§ **Assigned task**
Please transcribe the data that follows exactly, from its first line through the line that contains "According to DFT (r2SCAN), a neutral P vacancy".

§ **Records for this exercise**
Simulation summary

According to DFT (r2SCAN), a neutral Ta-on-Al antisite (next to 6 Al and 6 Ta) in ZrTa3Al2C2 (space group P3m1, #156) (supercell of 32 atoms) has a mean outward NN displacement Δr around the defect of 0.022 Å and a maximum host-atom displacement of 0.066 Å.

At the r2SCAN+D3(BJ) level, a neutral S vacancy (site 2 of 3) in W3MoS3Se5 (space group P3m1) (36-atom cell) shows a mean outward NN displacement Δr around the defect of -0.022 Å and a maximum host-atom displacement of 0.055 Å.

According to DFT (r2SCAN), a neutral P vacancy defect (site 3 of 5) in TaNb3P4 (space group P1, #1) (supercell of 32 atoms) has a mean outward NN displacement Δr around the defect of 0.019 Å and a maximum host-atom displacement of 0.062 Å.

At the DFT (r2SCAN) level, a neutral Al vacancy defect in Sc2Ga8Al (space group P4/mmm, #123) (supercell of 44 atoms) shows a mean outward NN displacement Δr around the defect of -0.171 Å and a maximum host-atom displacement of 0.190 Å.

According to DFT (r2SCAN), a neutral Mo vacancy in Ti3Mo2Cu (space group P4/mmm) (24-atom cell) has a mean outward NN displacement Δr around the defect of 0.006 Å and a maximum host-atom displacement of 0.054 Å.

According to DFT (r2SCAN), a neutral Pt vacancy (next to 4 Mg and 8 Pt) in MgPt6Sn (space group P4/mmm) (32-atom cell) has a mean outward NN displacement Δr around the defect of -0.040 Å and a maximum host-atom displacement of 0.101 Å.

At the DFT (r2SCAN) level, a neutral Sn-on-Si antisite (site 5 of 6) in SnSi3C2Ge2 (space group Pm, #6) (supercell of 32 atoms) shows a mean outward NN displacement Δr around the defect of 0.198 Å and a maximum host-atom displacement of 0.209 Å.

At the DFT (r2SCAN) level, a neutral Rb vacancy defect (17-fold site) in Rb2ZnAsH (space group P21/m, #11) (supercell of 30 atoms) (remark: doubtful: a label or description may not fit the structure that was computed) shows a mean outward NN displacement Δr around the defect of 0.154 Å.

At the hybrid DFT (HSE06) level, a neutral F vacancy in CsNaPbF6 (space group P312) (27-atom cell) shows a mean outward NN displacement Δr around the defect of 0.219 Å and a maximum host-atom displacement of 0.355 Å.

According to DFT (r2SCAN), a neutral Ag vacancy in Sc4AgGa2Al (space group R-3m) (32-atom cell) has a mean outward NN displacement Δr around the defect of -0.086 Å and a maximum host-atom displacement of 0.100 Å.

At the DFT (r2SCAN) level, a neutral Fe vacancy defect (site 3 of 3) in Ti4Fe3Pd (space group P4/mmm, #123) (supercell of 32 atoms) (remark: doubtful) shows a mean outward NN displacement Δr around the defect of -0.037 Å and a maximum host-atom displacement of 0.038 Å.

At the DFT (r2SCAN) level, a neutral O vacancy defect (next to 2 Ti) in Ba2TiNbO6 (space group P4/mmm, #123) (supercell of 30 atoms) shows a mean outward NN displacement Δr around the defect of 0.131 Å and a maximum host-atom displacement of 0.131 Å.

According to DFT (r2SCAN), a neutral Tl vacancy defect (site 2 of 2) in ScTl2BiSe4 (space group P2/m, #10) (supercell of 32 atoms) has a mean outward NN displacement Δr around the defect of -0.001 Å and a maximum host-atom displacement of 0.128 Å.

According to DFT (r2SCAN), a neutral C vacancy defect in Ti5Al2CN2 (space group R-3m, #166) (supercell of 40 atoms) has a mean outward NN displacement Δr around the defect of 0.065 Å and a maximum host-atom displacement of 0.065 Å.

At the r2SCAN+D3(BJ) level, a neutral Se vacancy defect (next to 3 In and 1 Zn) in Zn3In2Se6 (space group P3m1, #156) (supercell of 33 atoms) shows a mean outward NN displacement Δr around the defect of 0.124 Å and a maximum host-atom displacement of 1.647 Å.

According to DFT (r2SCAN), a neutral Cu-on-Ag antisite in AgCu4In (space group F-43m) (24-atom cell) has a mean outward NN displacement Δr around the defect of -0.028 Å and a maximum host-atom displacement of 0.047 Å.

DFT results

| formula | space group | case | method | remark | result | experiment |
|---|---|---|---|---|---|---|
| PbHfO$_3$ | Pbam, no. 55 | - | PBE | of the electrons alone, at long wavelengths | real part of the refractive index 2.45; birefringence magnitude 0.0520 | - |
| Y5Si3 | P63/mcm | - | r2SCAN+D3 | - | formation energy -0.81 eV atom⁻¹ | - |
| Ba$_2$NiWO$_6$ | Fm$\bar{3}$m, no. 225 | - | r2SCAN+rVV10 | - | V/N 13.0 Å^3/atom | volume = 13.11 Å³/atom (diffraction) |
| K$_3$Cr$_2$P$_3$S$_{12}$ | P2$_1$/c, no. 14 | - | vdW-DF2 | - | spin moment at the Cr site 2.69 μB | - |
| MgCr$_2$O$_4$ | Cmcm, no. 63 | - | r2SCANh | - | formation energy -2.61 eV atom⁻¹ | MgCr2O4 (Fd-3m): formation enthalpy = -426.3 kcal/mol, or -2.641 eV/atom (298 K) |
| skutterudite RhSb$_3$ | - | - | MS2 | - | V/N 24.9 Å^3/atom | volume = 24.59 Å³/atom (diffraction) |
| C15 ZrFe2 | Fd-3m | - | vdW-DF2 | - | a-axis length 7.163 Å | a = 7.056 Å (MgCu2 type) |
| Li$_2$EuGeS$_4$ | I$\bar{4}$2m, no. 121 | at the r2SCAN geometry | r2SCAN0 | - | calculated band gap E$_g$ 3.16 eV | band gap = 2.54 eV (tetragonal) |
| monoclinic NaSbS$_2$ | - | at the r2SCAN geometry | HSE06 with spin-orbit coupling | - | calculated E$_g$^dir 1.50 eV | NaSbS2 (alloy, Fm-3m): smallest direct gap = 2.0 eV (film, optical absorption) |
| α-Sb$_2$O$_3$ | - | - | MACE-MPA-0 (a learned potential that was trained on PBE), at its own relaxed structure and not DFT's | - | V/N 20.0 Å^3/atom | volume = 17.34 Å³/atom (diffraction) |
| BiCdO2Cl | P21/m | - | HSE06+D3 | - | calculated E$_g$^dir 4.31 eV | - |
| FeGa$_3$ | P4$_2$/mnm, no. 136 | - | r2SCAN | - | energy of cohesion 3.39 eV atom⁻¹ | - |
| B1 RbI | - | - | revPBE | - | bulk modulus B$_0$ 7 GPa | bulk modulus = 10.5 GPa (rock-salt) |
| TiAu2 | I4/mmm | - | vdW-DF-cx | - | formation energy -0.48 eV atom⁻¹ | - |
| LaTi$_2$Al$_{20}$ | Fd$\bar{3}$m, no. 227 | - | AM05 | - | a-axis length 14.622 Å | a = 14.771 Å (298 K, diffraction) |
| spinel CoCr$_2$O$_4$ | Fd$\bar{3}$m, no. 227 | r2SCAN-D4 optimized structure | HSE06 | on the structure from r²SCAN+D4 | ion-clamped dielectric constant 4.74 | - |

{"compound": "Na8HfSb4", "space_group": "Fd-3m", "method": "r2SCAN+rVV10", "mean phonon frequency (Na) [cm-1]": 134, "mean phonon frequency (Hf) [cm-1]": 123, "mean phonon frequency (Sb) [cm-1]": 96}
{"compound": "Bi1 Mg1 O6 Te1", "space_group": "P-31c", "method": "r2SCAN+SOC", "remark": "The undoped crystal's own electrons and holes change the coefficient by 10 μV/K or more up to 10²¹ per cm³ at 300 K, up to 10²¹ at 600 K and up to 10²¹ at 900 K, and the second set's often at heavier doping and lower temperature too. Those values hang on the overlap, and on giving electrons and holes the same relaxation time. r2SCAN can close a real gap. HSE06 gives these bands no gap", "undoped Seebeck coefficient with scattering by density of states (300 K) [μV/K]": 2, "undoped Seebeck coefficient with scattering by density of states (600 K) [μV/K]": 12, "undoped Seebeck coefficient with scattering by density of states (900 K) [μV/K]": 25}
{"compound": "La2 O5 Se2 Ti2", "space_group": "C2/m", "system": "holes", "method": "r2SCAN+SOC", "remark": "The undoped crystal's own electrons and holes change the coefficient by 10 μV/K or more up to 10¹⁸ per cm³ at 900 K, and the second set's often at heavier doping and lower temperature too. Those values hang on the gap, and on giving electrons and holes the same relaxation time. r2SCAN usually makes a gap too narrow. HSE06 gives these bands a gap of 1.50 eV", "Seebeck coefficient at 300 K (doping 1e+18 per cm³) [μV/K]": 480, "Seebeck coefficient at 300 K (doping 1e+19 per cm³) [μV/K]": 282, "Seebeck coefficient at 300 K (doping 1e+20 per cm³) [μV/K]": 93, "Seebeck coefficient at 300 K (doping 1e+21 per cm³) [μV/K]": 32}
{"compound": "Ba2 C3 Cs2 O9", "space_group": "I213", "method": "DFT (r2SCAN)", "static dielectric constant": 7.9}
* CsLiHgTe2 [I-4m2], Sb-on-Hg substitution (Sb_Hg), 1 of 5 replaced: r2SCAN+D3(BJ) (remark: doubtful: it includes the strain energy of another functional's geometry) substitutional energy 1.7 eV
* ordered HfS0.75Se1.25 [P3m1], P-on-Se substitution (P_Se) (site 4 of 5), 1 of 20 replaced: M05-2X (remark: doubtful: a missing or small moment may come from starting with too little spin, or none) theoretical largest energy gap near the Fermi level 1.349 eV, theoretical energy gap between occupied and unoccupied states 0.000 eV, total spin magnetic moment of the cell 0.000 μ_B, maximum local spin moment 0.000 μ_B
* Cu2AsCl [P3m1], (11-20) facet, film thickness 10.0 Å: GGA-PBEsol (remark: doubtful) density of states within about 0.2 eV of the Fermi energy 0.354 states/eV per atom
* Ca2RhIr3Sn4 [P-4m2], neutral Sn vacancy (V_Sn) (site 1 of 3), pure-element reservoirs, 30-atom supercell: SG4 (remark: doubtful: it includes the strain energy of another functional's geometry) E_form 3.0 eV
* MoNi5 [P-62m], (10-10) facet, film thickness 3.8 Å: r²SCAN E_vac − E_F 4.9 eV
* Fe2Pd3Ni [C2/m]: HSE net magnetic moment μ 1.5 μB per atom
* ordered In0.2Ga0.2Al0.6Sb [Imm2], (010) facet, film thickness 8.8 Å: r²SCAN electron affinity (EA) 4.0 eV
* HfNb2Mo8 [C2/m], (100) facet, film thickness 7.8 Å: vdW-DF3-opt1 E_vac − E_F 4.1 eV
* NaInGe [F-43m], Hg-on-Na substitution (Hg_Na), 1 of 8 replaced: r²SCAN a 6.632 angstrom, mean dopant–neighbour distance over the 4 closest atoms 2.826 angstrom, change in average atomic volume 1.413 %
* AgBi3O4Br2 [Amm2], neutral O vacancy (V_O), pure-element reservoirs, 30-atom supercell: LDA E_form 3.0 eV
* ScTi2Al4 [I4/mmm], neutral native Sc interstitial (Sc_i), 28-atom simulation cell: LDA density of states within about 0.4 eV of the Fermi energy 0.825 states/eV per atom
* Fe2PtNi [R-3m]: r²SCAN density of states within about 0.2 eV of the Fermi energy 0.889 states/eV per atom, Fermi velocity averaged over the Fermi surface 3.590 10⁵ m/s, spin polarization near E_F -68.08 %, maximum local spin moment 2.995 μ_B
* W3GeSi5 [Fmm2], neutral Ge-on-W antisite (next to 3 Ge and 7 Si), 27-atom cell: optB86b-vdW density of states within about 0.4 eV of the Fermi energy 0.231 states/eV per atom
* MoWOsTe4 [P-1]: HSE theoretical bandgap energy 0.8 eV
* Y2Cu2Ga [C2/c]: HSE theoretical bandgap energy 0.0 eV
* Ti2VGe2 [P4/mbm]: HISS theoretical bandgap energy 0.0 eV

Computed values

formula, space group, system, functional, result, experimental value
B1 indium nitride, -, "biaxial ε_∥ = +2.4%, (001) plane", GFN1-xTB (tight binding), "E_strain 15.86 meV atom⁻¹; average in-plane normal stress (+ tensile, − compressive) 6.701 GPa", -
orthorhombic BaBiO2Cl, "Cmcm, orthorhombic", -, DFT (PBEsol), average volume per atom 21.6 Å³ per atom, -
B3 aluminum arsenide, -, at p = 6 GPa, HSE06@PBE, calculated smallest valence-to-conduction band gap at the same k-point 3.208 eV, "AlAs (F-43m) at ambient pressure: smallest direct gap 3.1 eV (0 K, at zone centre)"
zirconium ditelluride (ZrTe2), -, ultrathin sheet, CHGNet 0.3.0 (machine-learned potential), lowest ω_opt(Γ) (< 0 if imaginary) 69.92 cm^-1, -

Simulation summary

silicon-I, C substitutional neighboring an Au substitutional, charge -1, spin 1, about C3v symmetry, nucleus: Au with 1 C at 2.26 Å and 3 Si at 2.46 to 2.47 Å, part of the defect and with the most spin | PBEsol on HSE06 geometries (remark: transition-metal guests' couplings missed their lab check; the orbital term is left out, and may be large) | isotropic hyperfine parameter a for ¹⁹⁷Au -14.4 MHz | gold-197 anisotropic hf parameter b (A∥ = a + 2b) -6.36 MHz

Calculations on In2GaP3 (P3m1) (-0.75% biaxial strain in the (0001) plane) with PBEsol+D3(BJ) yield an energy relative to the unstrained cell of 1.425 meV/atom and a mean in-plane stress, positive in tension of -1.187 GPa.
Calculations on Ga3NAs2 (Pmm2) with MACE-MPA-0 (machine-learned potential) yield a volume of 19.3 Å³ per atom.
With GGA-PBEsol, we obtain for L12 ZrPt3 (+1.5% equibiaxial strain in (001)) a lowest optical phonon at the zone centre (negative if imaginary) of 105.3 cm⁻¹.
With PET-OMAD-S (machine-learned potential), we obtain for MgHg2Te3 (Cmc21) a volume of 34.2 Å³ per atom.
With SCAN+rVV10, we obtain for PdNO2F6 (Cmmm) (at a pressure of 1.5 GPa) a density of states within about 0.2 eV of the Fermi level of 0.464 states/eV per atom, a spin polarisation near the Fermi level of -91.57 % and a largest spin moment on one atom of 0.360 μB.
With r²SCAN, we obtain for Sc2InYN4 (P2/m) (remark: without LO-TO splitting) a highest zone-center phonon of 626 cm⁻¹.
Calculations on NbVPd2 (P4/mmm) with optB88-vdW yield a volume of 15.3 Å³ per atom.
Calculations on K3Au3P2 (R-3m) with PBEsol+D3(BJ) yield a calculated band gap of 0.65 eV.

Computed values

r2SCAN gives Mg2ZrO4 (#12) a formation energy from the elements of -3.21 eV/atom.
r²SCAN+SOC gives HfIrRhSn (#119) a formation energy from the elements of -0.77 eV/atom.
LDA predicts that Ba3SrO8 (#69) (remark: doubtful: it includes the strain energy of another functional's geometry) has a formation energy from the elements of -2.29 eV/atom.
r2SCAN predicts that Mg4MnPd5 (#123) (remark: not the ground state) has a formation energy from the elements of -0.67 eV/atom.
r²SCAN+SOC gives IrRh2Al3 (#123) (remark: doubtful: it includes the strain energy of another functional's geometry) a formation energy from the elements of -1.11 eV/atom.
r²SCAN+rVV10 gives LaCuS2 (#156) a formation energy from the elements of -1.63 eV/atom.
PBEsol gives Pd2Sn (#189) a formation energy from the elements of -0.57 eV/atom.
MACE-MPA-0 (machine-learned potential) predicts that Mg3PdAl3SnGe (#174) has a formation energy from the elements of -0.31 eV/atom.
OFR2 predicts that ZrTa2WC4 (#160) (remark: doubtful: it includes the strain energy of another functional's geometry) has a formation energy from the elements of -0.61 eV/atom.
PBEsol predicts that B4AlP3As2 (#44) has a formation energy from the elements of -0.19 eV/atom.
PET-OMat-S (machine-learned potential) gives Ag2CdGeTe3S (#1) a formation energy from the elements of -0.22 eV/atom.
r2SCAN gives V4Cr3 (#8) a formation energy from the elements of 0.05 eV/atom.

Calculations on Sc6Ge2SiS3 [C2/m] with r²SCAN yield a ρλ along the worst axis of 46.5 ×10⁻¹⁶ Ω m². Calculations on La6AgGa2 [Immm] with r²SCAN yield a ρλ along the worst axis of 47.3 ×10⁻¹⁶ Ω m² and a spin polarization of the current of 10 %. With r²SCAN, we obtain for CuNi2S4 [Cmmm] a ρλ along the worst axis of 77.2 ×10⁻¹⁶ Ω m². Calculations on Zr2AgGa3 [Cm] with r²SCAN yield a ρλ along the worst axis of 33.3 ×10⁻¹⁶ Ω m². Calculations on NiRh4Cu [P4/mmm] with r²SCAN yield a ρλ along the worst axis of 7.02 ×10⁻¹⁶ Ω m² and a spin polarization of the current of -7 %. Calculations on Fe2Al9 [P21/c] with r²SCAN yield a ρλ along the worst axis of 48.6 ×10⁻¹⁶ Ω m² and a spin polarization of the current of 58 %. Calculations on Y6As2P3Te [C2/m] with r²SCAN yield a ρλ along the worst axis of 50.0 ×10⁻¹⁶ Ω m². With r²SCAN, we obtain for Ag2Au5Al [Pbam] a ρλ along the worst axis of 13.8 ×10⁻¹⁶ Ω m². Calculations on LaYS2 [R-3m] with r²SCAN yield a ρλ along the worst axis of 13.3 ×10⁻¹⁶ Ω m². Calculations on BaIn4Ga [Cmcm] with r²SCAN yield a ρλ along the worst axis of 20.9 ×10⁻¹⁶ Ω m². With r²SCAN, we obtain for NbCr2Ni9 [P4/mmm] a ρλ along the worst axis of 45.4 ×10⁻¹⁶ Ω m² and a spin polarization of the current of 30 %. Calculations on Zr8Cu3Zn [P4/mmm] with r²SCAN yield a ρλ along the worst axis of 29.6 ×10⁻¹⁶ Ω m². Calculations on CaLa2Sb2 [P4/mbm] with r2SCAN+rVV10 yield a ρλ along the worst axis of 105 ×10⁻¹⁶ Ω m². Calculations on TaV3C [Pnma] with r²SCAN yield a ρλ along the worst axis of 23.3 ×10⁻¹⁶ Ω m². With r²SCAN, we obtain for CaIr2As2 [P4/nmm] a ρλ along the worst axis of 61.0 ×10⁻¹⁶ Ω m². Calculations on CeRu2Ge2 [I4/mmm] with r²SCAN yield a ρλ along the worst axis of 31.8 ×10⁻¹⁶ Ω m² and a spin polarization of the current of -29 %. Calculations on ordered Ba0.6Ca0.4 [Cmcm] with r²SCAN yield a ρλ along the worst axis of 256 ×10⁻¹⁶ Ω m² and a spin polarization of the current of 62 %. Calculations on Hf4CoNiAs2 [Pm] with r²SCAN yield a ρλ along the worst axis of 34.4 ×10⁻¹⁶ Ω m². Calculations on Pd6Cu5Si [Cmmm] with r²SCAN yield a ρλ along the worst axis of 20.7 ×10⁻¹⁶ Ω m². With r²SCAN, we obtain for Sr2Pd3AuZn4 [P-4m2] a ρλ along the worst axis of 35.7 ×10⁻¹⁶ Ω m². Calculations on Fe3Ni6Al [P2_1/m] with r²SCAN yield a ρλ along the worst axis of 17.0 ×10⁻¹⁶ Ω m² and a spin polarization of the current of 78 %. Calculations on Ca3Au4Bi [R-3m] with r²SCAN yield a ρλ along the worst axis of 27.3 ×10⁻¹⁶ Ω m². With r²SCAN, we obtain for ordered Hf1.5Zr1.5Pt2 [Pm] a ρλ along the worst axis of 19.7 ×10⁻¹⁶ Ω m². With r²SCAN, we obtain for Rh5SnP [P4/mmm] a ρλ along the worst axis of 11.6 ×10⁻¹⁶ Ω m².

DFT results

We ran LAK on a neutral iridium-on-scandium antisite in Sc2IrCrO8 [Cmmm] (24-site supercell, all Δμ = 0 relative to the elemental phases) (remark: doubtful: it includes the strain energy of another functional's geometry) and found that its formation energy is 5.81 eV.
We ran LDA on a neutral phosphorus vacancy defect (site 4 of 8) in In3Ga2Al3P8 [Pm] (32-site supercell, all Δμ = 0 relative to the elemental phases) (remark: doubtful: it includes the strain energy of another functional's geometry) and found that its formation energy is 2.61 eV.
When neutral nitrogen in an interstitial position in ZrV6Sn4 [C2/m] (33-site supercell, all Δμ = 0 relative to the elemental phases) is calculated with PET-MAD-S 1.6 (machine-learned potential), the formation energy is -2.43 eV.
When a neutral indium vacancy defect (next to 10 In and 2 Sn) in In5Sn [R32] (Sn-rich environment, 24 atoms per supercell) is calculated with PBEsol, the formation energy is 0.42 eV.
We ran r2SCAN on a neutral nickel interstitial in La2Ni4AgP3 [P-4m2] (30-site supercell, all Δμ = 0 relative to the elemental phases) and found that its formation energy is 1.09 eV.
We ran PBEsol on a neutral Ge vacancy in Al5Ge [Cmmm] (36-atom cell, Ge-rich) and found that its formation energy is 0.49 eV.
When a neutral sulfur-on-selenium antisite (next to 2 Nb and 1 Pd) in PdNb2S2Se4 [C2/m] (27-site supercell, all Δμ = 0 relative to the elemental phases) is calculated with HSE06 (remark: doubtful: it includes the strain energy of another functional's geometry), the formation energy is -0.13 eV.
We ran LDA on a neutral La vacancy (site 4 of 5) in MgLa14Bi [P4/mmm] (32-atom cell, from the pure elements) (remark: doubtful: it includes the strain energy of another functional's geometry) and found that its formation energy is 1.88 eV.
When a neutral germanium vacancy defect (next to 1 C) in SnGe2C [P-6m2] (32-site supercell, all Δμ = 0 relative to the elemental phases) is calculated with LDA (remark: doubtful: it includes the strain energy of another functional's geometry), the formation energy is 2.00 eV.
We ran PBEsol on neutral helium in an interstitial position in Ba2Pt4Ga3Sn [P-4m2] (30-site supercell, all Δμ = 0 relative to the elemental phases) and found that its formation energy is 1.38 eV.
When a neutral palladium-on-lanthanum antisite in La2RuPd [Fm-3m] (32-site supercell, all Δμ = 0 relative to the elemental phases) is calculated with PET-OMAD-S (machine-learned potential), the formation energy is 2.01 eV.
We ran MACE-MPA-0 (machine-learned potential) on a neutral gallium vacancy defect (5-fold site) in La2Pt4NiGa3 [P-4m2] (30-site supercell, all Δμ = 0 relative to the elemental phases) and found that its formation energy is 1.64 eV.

§ **Your solution**
Simulation summary

According to DFT (r2SCAN), a neutral Ta-on-Al antisite (next to 6 Al and 6 Ta) in ZrTa3Al2C2 (space group P3m1, #156) (supercell of 32 atoms) has a mean outward NN displacement Δr around the defect of 0.022 Å and a maximum host-atom displacement of 0.066 Å.

At the r2SCAN+D3(BJ) level, a neutral S vacancy (site 2 of 3) in W3MoS3Se5 (space group P3m1) (36-atom cell) shows a mean outward NN displacement Δr around the defect of -0.022 Å and a maximum host-atom displacement of 0.055 Å.

According to DFT (r2SCAN), a neutral P vacancy defect (site 3 of 5) in TaNb3P4 (space group P1, #1) (supercell of 32 atoms) has a mean outward NN displacement Δr around the defect of 0.019 Å and a maximum host-atom displacement of 0.062 Å.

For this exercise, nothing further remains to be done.